Calculating the undercount in Census ’96

 

Contents

Introduction

1. Undercount in the census

2. The post-enumeration survey

3. Calculation of undercount

4. Characteristics of undercount

Appendices

The data contained in this report were gathered in October 1996. Since then, there have been demographic changes in South Africa associated, inter alia, with internal and external migration, and population growth. This means that population profiles may have changed at differing geographic levels. Stats SA is not responsible for any damages or losses, arising directly or consequently, which might result from the application or use of the data gathered as part of the 1996 population census.

The data have been evaluated and reviewed by a task team of the Interim Statistics Council. The Council’s statement and the task team’s report are available from the Statistics Council through Stats SA.

Census ’96 was statistically adjusted for undercount on the basis of a nationwide post-enumeration survey, instead of being brought into conformity with a population-projection model and demographic assumptions reaching back 20 years, as was the case with the 1991 census. Consequently, Census ’96 results differ in some respects from those based on the projections of the model previously used, including:

  • the population size;
  • the age distribution;
  • the implied extent of international migration; and
  • the relative size of population groups and provinces.

Copyright notice: Information contained in this publication may be freely cited, provided Statistics South Africa (Stats SA) is acknowledged as the source of the original information; and that the information cited or otherwise utilised is not sold or offered for sale in any form whatsoever without the prior permission of Statistics South Africa.

Introduction

During October 1996, the first census of the new South Africa was conducted. Every person present in South Africa on census night (9-10 October) should, in principle, have been enumerated on a census questionnaire between 10 and 31 October. However, it is inevitable that some people will, in practice, not be reached by any census.
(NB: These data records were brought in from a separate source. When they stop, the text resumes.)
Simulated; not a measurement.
{"formula": "RbKBeI4", "space_group": "P2_1/m", "property": "Bader charges", "method": {"name": "r²SCAN+rVV10, with Bader's analysis of the density", "program": "our DFT code", "known_error": "In our tests on over 100 crystals, our DFT code's and VASP's mean charges of an element differed by 0.01 e in the median, and by about 0.3 e at most, in perchlorates, where our DFT code's match a calculation with all the electrons."}, "notes": ["A Bader charge is not an oxidation state: in a salt it's usually smaller, and in an alloy it also counts how the atoms share the space.", "Our own script averages the atoms' charges, and gives any maximum of the density on a bond between two like atoms of a non-metal or metalloid to those atoms.", "The values leave out spin–orbit coupling.", "The remaining notes are on the crystal's structure and ground state.", "The gap of a halide in r²SCAN+rVV10 is typically 25 to 35% too narrow, by our tests.", "With spin–orbit coupling a gap in r²SCAN+rVV10 is usually too narrow, so it needn't be nearer the real one than the gap without."], "values": {"mean_charges_e": {"Rb": 0.85, "K": 0.84, "Be": 1.62, "I": -0.83}, "mean_basin_volumes_Å3": {"Rb": 30.6, "K": 22.7, "Be": 2.6, "I": 53.7}}, "structure": {"cell": {"a": 7.286, "b": 7.852, "c": 10.095, "beta": 109.93}, "sites": [["Rb", "2e", 0.1879, 0.25, 0.4096], ["K", "2e", 0.3062, 0.25, 0.9644], ["Be", "2e", 0.6888, 0.25, 0.7867], ["I", "2e", 0.8631, 0.25, 0.0405], ["I", "2e", 0.9091, 0.25, 0.6534], ["I", "4f", 0.5188, 0.5017, 0.2724]], "relaxed_in": "r²SCAN+rVV10", "starting_structure": "a calculated one from the Alexandria database"}, "ground_state": {"method": "r²SCAN+rVV10", "program": "our DFT code", "energy_above_hull_meV_per_atom": 0, "magnetic_order": "none"}, "run_times": {"this_property": ["Our DFT code, r²SCAN+rVV10 single point with Bader charges (14 atoms, 72 k-points): 16 s on 16 vCPUs (AMD EPYC)."]}}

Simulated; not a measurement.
{"formula": "Ba2MgPt4Ge3", "space_group": "P-4m2", "property": "plasma frequency and Fermi velocity", "method": {"name": "r²SCAN", "program": "The DFT code and BoltzTraP2 26.3.1", "known_error": "In our tests on 28 metals, its plasma frequencies missed the measured ones by 13% in the median and were mostly too high, most of all in the magnets Fe and FeSn, at 1.7 and 2.6 times the measured."}, "notes": ["BoltzTraP2 interpolated the bands from 252 irreducible k-points. The sums over the Fermi surface are at 300 K, without spin–orbit coupling. The plasma frequency is Drude's, unscreened. All electrons are taken to have one mean free path λ, which isn't calculated. Correlations that make electrons heavier are left out."], "structure": {"cell": {"a": 4.494, "c": 10.479}, "sites": [["Ba", "2g", 0, 0.5, 0.2522], ["Mg", "1a", 0, 0, 0], ["Pt", "1c", 0.5, 0.5, 0.5], ["Pt", "1d", 0, 0, 0.5], ["Pt", "2g", 0, 0.5, 0.8682], ["Ge", "1b", 0.5, 0.5, 0], ["Ge", "2g", 0, 0.5, 0.6187]], "relaxed_in": "r²SCAN", "starting_structure": "a calculated one from the Alexandria database"}, "values": {"plasma_frequency_eV": 4.04, "rms_fermi_velocity_1e5_m_per_s": 4.68, "resistivity_times_mean_free_path_1e-16_ohm_m2": 15.6, "lowest_plasma_frequency_eV": 3.31, "highest_plasma_frequency_eV": 4.36, "resistivity_times_mean_free_path_along_best_axis_1e-16_ohm_m2": 13.6, "resistivity_times_mean_free_path_along_worst_axis_1e-16_ohm_m2": 22.4}, "ground_state": {"method": "r²SCAN", "program": "dft", "energy_above_hull_meV_per_atom": 97, "magnetic_order": "none"}, "notes_on_the_results": {"notes": ["The plasma frequency is 4.36 eV in the ab plane and 3.31 along c, with a root mean square of 4.04. On their own k-mesh, these sums have 0.60 states per eV and atom at the Fermi level.", "The resistivity times λ is 13.6 × 10⁻¹⁶ Ω m² in the ab plane and 22.4 along c, with a harmonic mean of 15.6."]}, "run_times": {"this_property": ["r²SCAN single point with band energies (10 atoms, 216 k-points, bands at 50 k-points): 37 s on 4 vCPUs (Intel Xeon).", "r²SCAN single point with band energies, 4 runs (10 atoms, 216 k-points): from 12 s (bands at 105 k-points) to 38 s (bands at 320 k-points) on 16 vCPUs (AMD EPYC), summing to 1.8 min.", "BoltzTraP2, band interpolation and Boltzmann transport, 3 runs (10 atoms, 7 bands): from 3 s (50 irreducible k-points) to 4 s (105 irreducible k-points) on 4 vCPUs (AMD EPYC), summing to 10 s.", "Together these used 31 vCPU-minutes."]}}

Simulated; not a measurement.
{"formula": "InTa3(PO4)6", "space_group": "Pc", "property": "band gap", "method": {"name": "HSE06, without phonons or spin–orbit coupling, but for the values that name the coupling", "program": "dft"}, "notes": ["HSE06's band edges were sought on its k-mesh, at points where the ground state's bands lie at or near their edges, and where its own levels pointed to a narrower gap. So a place that symmetry doesn't fix is usually taken from those bands, and is only rough.", "The change that spin–orbit coupling makes to the gap is from HSE06 made self-consistent with it.", "Coordinates of k are in the reciprocal axes of the conventional cell."], "values": {"band_gap_eV": 5.47, "gap_type": "indirect", "valence_top_at": "near k = (0.3, 0, −0.75)", "conduction_bottom_at": "near k = (0.47, 0.5, −0.52)", "least_direct_gap_eV": 5.52, "least_direct_gap_at": "near k = (0.46, 0.5, −0.6)", "band_gap_with_spin_orbit_eV": 5.39, "least_direct_gap_with_spin_orbit_eV": 5.44}, "structure": {"cell": {"a": 8.687, "b": 8.8, "c": 14.916, "beta": 125.13}, "sites": [["In", "2a", 0.001, 0.2182, 0.0006], ["Ta", "2a", 0.2389, 0.2181, 0.7386], ["Ta", "2a", 0.5083, 0.2838, 0.5058], ["Ta", "2a", 0.7405, 0.2826, 0.2375], ["P", "2a", 0.1157, 0.1407, 0.4737], ["P", "2a", 0.3428, 0.3625, 0.9762], ["P", "2a", 0.408, 0.1379, 0.2642], ["P", "2a", 0.6198, 0.3673, 0.7635], ["P", "2a", 0.8351, 0.002, 0.6183], ["P", "2a", 0.9086, 0.4985, 0.6267], ["O", "2a", 0.0107, 0.1028, 0.6934], ["O", "2a", 0.0777, 0.0254, 0.9513], ["O", "2a", 0.093, 0.4069, 0.6904], ["O", "2a", 0.1752, 0.1877, 0.5888], ["O", "2a", 0.1828, 0.3672, -0.0126], ["O", "2a", 0.2259, 0.199, 0.1694], ["O", "2a", 0.2743, 0.1845, 0.4611], ["O", "2a", 0.3052, 0.2497, 0.8858], ["O", "2a", 0.3777, 0.4801, 0.4449], ["O", "2a", 0.3901, 0.0306, 0.7855], ["O", "2a", 0.4604, 0.3361, 0.7778], ["O", "2a", 0.4712, 0.2278, 0.3691], ["O", "2a", 0.537, 0.3376, 0.6422], ["O", "2a", 0.5296, 0.3125, 0.0828], ["O", "2a", 0.5705, 0.1505, 0.2503], ["O", "2a", 0.6566, 0.0978, 0.5746], ["O", "2a", 0.663, 0.4603, 0.2832], ["O", "2a", 0.7475, 0.3828, 0.5623], ["O", "2a", 0.7874, 0.2684, 0.8351], ["O", "2a", 0.8341, 0.0651, 0.0259], ["O", "2a", 0.8343, 0.1182, 0.1937], ["O", "2a", 0.8972, 0.3928, 0.0469], ["O", "2a", 0.8896, 0.4255, 0.2134], ["O", "2a", 0.9443, 0.2404, 0.3903]], "relaxed_in": "r²SCAN", "starting_structure": "a guess, made by putting other elements into another crystal's structure, and relaxing or resizing it with learned potentials"}, "ground_state": {"method": "r²SCAN", "program": "dft", "energy_above_hull_meV_per_atom": 0, "band_gap_eV": 4.31, "band_gap_with_spin_orbit_eV": 4.22, "magnetic_order": "none"}, "notes_on_the_results": {"on_the_method": {"known_error": "In our tests on 35 oxides of early transition metals to which it gave over 4 eV, HSE06's gap was always wider than the measured one, mostly an edge of absorption, by 1.0 eV on average."}}, "run_times": {"this_property": ["HSE06 single point with band energies, 2 runs (68 atoms): 96 s (4 k-points, bands at 3 k-points) and 2.1 min (8 k-points, bands at 8 k-points) on 32 vCPUs (Intel Xeon).", "HSE06+SOC single point with band energies (68 atoms, 4 k-points, bands at 3 k-points): 3.8 min on 32 vCPUs (AMD EPYC).", "Together these used 4.0 vCPU-hours."]}}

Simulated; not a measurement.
{"formula": "CrFeP2", "space_group": "Pmc2_1", "property": "altermagnetism and spin splitting", "method": {"name": "r²SCAN", "program": "dft", "known_error": "Its classing of a given order agreed with a second analysis for all 137 antiferromagnets in our tests, so it is as sure as the calculated order and structure."}, "notes": ["In the calculated order, spins are opposed in all of the Fe–Fe pairs at 2.72 Å and in none of the Cr–Fe pairs at 2.81 Å. The real crystal's pattern can be another.", "The remaining notes are on the crystal's structure and ground state.", "r²SCAN puts the magnetic metals Cr, Fe and Co too low in energy beside many of their compounds, so one that has been made can seem unstable, most of all where that element is among its competing phases.", "r²SCAN can give a metal moments that are too large, or that the real one lacks, and can choose the wrong order."], "values": {"is_altermagnet": false, "largest_spin_moment_within_a_sphere_μB": 1.58, "best_other_order_less_best_altermagnet_meV_per_magnetic_atom": -91}, "structure": {"cell": {"a": 3.062, "b": 5.92, "c": 5.298}, "sites": [["Cr", "2a", 0, 0.0483, 0], ["Fe", "2b", 0.5, 0.4465, 0.0116], ["P", "2a", 0, 0.3234, 0.3158], ["P", "2b", 0.5, 0.1921, 0.6941]], "relaxed_in": "r²SCAN", "starting_structure": "a calculated one from the Materials Project"}, "ground_state": {"method": "r²SCAN", "program": "dft", "energy_above_hull_meV_per_atom": 40, "magnetic_order": "antiferromagnetic"}, "notes_on_the_results": {"notes": ["It isn't an altermagnet, since a translation takes one spin's atoms to the other's, which makes the two spins' bands the same at every k-point. Of the orders that were searched, the best altermagnet lies 91 meV per Cr or Fe atom higher. That compares the best order of each sort on the structure and k-points of the search's rougher runs, and so leaves out what each gains by relaxing."]}}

In a regionally diverse, unevenly skilled, ethnically heterogeneous country like South Africa, and with a degree of political suspicion towards the new government in different areas or among different groups, the proportions of people not enumerated will vary in intricate ways. The challenges were heightened in Census ’96 by the short time (slightly more than a year) available for planning and implementation of the fieldwork.

The post-enumeration survey (PES) was conducted immediately after the census on a countrywide basis to measure the proportion of the population not reached in Census ’96. This was the first time that a post-enumeration survey of this scope and nature was conducted in South Africa. This report details the methodology of the PES, notes some of the problems encountered and how they were addressed, and presents the estimates of undercount.